# Exercise prompt
Take each line of the records below that contains the string "interstitial" and copy it.

# Extracted records

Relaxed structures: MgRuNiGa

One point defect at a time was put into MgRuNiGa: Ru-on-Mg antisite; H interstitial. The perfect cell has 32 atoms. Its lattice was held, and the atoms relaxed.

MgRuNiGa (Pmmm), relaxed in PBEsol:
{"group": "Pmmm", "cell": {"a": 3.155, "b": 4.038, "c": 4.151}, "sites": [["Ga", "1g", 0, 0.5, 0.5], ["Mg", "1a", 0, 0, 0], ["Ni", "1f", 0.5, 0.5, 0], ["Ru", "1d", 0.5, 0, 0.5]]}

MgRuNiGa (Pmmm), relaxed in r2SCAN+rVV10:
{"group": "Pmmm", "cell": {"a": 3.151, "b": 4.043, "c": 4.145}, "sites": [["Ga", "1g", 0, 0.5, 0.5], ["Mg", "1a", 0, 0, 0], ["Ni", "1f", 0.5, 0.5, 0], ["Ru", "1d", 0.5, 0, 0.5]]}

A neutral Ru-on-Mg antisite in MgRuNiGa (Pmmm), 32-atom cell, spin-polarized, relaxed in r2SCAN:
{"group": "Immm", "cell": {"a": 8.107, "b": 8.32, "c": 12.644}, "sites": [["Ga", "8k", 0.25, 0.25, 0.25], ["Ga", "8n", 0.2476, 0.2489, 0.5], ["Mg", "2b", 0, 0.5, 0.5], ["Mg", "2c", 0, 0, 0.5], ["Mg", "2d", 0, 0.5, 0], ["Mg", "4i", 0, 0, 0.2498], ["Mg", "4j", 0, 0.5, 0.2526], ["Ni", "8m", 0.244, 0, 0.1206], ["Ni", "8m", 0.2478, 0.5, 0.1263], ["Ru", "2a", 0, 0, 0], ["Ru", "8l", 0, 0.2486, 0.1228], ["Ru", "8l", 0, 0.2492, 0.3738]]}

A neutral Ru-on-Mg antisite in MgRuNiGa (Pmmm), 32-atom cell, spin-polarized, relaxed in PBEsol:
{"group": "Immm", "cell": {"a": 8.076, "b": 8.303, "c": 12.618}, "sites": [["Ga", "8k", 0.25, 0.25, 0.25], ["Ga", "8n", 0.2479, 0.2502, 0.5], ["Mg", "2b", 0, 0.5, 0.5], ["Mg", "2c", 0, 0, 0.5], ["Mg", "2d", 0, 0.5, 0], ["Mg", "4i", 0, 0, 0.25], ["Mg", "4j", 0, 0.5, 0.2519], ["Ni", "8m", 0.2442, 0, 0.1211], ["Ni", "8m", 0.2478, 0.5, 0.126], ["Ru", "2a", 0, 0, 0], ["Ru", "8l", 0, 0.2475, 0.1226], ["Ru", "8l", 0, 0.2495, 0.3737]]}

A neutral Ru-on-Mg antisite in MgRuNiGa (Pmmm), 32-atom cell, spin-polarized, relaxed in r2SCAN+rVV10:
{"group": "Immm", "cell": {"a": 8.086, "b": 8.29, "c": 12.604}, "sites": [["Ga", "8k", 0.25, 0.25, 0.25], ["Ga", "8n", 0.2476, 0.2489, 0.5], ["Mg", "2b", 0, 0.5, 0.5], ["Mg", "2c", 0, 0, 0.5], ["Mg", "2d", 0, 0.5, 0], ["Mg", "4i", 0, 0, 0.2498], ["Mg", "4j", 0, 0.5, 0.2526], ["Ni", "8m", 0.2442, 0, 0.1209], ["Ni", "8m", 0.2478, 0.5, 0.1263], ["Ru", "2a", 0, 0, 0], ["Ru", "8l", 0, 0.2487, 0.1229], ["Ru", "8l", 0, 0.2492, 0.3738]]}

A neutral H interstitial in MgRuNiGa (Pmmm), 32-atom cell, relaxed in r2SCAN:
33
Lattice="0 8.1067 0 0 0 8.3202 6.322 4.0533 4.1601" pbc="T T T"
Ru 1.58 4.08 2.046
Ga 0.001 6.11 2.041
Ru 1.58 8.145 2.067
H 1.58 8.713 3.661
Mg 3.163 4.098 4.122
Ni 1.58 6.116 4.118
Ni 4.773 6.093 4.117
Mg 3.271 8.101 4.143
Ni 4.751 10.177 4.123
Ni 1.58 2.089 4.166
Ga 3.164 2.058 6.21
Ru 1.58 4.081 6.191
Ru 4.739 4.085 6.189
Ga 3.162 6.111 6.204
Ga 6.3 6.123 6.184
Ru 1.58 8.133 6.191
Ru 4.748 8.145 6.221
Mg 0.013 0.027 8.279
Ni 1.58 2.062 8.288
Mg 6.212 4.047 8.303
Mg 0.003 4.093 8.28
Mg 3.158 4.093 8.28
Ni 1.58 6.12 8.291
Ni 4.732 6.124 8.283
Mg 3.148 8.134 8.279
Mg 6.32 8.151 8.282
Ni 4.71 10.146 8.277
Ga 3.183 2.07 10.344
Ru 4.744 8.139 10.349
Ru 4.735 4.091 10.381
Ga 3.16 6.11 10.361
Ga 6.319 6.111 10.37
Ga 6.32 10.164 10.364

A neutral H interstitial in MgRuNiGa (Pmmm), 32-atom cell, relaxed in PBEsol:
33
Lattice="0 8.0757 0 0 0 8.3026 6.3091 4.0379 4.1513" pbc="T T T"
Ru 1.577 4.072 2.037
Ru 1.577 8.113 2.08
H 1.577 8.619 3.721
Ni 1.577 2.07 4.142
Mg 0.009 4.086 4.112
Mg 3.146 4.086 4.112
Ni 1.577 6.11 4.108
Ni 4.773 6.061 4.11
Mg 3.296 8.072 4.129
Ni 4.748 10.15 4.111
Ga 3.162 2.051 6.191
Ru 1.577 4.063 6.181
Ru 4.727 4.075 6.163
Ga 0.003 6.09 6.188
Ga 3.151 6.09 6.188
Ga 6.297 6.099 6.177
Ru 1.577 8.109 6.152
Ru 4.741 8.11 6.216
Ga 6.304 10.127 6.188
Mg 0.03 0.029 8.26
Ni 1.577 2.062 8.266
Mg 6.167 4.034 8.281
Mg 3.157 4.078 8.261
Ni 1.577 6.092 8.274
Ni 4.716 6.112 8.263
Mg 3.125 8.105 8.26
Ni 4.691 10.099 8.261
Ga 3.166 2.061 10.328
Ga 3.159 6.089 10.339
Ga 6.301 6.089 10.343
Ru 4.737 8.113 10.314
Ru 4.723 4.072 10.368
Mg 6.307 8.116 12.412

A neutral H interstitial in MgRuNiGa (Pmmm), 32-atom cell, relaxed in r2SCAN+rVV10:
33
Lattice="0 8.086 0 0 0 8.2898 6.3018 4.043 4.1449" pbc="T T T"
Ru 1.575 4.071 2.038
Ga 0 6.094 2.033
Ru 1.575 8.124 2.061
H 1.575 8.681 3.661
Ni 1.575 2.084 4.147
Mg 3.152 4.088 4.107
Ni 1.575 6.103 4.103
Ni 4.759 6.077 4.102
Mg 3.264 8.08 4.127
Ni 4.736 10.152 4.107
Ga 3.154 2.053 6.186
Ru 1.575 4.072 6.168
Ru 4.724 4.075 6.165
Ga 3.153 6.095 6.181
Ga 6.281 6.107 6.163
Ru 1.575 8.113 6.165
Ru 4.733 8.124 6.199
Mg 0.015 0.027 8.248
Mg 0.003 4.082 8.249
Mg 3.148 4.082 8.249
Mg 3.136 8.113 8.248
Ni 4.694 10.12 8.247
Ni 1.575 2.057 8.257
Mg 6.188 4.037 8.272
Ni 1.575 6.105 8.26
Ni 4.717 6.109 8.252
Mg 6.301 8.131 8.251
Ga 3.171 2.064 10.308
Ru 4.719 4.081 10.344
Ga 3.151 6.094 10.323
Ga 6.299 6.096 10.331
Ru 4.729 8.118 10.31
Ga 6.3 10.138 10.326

# Your response
One point defect at a time was put into MgRuNiGa: Ru-on-Mg antisite; H interstitial. The perfect cell has 32 atoms. Its lattice was held, and the atoms relaxed.
A neutral H interstitial in MgRuNiGa (Pmmm), 32-atom cell, relaxed in r2SCAN:
A neutral H interstitial in MgRuNiGa (Pmmm), 32-atom cell, relaxed in PBEsol:
A neutral H interstitial in MgRuNiGa (Pmmm), 32-atom cell, relaxed in r2SCAN+rVV10:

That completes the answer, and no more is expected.